Still catching up: this time its screening number three for the Film & Philosophy course at FACT Liverpool.

First things first. I have to admit that although many consider this to be Godard’s best, most accessible film, its not particularly my favourite. Obviously it has its sublime moments, the Madison scene, the death scene(s) etc, but overall I find it a little bit stiff and staid, even considering its outward joyfullness. Admittedly, for such a serious guy, Godard makes some very playful films, and I do take great pleasure in Bande à part, I just feel that it fails to move me in the way that, say, À bout de souffle or any of Godard’s other 1960s masterpieces do.

Maybe I’m missing something. Bande à part is, after all, essentially a film about outward appearances and personal perceptions, populated by sharply drawn characters who are obsessed with how they look and how they are appear to others. As an extension of these obsessions, this is also a film about enforced individuality and the inevitability of human isolation. Godard’s characters are continually looking into mirrors or checking their reflections and large chunks of scenes in the classroom and on the train are given over to reciprocal gazing involving the main characters, as well as a cast of strangers. The initial title-card sequence is composed exclusively of a similar form of gaze, although this time its meanings are subverted by the rapid-fire editing and the close-up graphic matches on the three central characters.

On an extra-filmic level, Godard is also concerned with the process of ‘acting’ as a mediation between appearance and perception. In the extended opening scene, Arthur performs a ‘fake’ death (imitating Billy the Kid) and at the end he performs his ‘actual’ death, both of which are overly theatrical and neither of which seem ‘real’. Its important to remember, I suppose, that whilst certainly the cinema of revolution, the Nouvelle Vague was also the cinema of in-jokes, particularly once its reputation had grown and particularly for Godard.
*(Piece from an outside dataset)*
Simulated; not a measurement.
{"formula": "Cu2BeSnSe4", "space_group": "I-4", "property": "lattice thermal conductivity", "of": {"temperature_K": 300}, "method": {"name": "the phonons' Boltzmann equation with three-phonon, four-phonon and isotope scattering, and wave-like tunnelling between branches, on forces from r²SCAN", "program": "The DFT code, phono3py 4.13 and FourPhonon 1.3, with our own scripts for the force constants", "known_error": "In our test of r²SCAN near 300 K on 44 crystals that are bonded in three dimensions, it lay typically 13% above single crystals' measured values and 50% above polycrystals', and one in ten was off by a factor of 2."}, "notes": ["The crystal is taken as perfectly ordered, and any mixing of its elements on one kind of site, as in a solid solution, would usually lower the conductivity, and greatly if their masses differ widely.", "The conductivity is a mean over directions, for the perfect lattice as it is at 0 K, whether or not that survives to this temperature.", "The force constants were fitted to the forces in 178 randomly displaced supercells, with Born charges found by perturbation theory with r²SCAN.", "The strongest bonds set the cubic forces' share, which says little of a loosely held atom.", "The carriers' medians are weighted by the heat that each mode carries, and that of the free path needn't be the product of the other two. These medians follow whichever modes still carry the heat, so more scattering can raise them.", "Branches are counted from the lowest at each wavevector.", "The phonons' mesh has 1,210 wavevectors, and a listed mode's share of the heat is that of all its equivalent wavevectors together. The modes nearest Γ also stand for the longer waves that the mesh misses, so their shares, and those of the lowest frequencies, depend on the mesh.", "Tunnelling between branches is in the conductivity, and is left out of the shares of the heat and of the medians.", "The grains' walls are taken to scatter every phonon. The values by axis within one grain have the bulk crystal's tunnelling.", "An element's sites are numbered in the order in which the structure lists them.", "Wavevectors q are in the reciprocal axes of the conventional cell.", "The values leave out spin–orbit coupling.", "The remaining notes are on the crystal's structure and ground state.", "r²SCAN puts Cu's and Ag's filled d levels too high, so such a compound's gap is typically 0.6 to 1.1 eV too narrow, and can close."], "structure": {"cell": {"a": 5.593, "c": 11.016}, "sites": [["Cu", "2a", 0, 0, 0], ["Cu", "2c", 0, 0.5, 0.25], ["Be", "2b", 0, 0, 0.5], ["Sn", "2d", 0, 0.5, 0.75], ["Se", "8g", 0.224, 0.2507, 0.3871]], "relaxed_in": "r²SCAN", "starting_structure": "a calculated one, made by putting other elements into a structure from the Materials Project or the Crystallography Open Database and relaxing it with the learned potential PET-OMat"}, "values": {"conductivity_W_per_m_K": 6.2, "conductivity_by_axis_W_per_m_K": {"a": 6.2, "b": 6.2, "c": 6.4}, "isotopically_pure_conductivity_W_per_m_K": 6.3, "conductivity_in_100_nm_grains_W_per_m_K": 2.8, "conductivity_by_axis_within_one_100_nm_grain_W_per_m_K": {"a": 3.0, "b": 3.0, "c": 2.6}, "frequency_below_which_heat_is_carried_in_100_nm_grains_cm-1": {"50%": 48, "90%": 81}, "percent_of_heat_by_the_lowest_three_branches_in_100_nm_grains": 82, "lattice_thermal_diffusivity_mm2_per_s": 3.5, "isochoric_heat_capacity_MJ_per_m3_K": 1.77, "heat_carriers": {"median_free_path_nm": 110, "median_speed_km_per_s": 2.2, "median_lifetime_ps": 41, "percent_of_heat_capacity_that_carries_half_the_heat": 0.45}, "frequency_below_which_heat_is_carried_cm-1": {"50%": 35, "90%": 61}, "percent_of_heat_by_frequency_cm-1": {"0 to 20": 20, "20 to 30": 23, "30 to 40": 15, "40 to 50": 17, "50 to 60": 15, "60 to 70": 3, "70 to 80": 3, "over 80": 5}, "percent_of_heat_by_branch": {"1": 36, "2": 32, "3": 23, "4": 1, "5": 2, "6": 2, "7 to 24": 4}, "modes_that_carry_the_most_heat": [{"branch": 3, "at": "q = (1/11, 0, 0)", "equivalent_wavevectors": 4, "frequency_cm-1": 22, "speed_km_per_s": 4.1, "lifetime_ps": 120, "percent_of_heat": 4.8}, {"branch": 2, "at": "q = (1/11, 0, 0)", "equivalent_wavevectors": 4, "frequency_cm-1": 15, "speed_km_per_s": 2.6, "lifetime_ps": 270, "percent_of_heat": 4.2}, {"branch": 1, "at": "q = (1/11, 0, 1/5)", "equivalent_wavevectors": 8, "frequency_cm-1": 15, "speed_km_per_s": 1.9, "lifetime_ps": 280, "percent_of_heat": 4.1}, {"branch": 3, "at": "q = (1/11, 0, 1/5)", "equivalent_wavevectors": 8, "frequency_cm-1": 36, "speed_km_per_s": 4.2, "lifetime_ps": 46, "percent_of_heat": 3.4}, {"branch": 1, "at": "q = (1/11, 0, 0)", "equivalent_wavevectors": 4, "frequency_cm-1": 14, "speed_km_per_s": 2.6, "lifetime_ps": 210, "percent_of_heat": 3.3}, {"branch": 3, "at": "q = (0, 0, 1/5)", "equivalent_wavevectors": 2, "frequency_cm-1": 25, "speed_km_per_s": 4.1, "lifetime_ps": 140, "percent_of_heat": 3.0}, {"branch": 1, "at": "q = (0, 0, 1/5)", "equivalent_wavevectors": 2, "frequency_cm-1": 16, "speed_km_per_s": 2.5, "lifetime_ps": 330, "percent_of_heat": 2.8}, {"branch": 2, "at": "q = (0, 0, 1/5)", "equivalent_wavevectors": 2, "frequency_cm-1": 16, "speed_km_per_s": 2.5, "lifetime_ps": 330, "percent_of_heat": 2.8}], "heat_capacity_weighted_anharmonic_linewidth_percent_of_frequency": 1.9, "cubic_forces_at_classical_thermal_displacements_percent_of_harmonic": 21, "four_phonon_percent_of_heat_carrying_phonons_scattering": 15, "tunnelling_percent_of_conductivity": 2}, "ground_state": {"method": "r²SCAN", "program": "dft", "energy_above_hull_meV_per_atom": 18, "magnetic_order": "none"}, "notes_on_the_results": {"notes": ["The conductivity would be 19% higher without four-phonon scattering, and 1% lower in the relaxation-time approximation.", "Our own correction for the longest sound waves, which phono3py's mesh samples poorly, gives 16% of the conductivity.", "Tunnelling isn't calculated again for the mean values without four-phonon scattering, with one isotope of each element and in grains, but is held at 0.10 W/(m K).", "By the fitted force constants, the lowest optical mode at Γ is 66 cm⁻¹, moving the atoms mostly perpendicular to c, with 52% of its kinetic energy on Cu (32% on Cu1 and 20% on Cu2) and 37% on Se; and the lowest mode of the waves that double the cell, at q = (1/2, 1/2, 0), is 53 cm⁻¹, moving the atoms mostly perpendicular to c, with 40% of its kinetic energy on Se, 33% on Cu (28% on Cu2) and 27% on Sn.", "A separate calculation of its harmonic spectrum, by frozen waves, found no imaginary mode at its own wavevectors."]}, "run_times": {"this_property": ["Drawing of randomly displaced supercells: 2 s on 4 vCPUs (AMD EPYC).", "r²SCAN single point, 182 runs: from 16 s (24 atoms, 32 k-points) to 83 s (40 atoms, 60 k-points) on 16 vCPUs (AMD EPYC), summing to 1.7 h.", "r²SCAN DFPT permittivity and Born charges with their ground state (8 atoms, 245 k-points, further k-points of its own for the field's response): 88 s on 16 vCPUs (AMD EPYC).", "phono3py and FourPhonon, phonon Boltzmann transport with three-phonon scattering and randomly sampled four-phonon processes, after a fit of force constants to given forces (8 atoms, 1,210 three-phonon q-points): 3.2 min on 16 vCPUs (AMD EPYC).", "Together these used 28 vCPU-hours."]}}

In Bande à part, Godard has his characters pass a shopping centre called ‘Nouvelle Vague’ and run boisterously through the Louvre. He plays with the film experience itself by introducing periods of silence and reconfiguring the place of film music, formal experimentations which are, of course, something of a Godard trademark. Yet he also constructs the opening credit sequence in such a way that we finally arrive at the following title card:
 "Jean Luc Cinéma Godard"

There are many reasons why Jean-Luc Godard is still so highly revered in cinema circles. The formal and informal inventiveness of Bande à part is but one of them.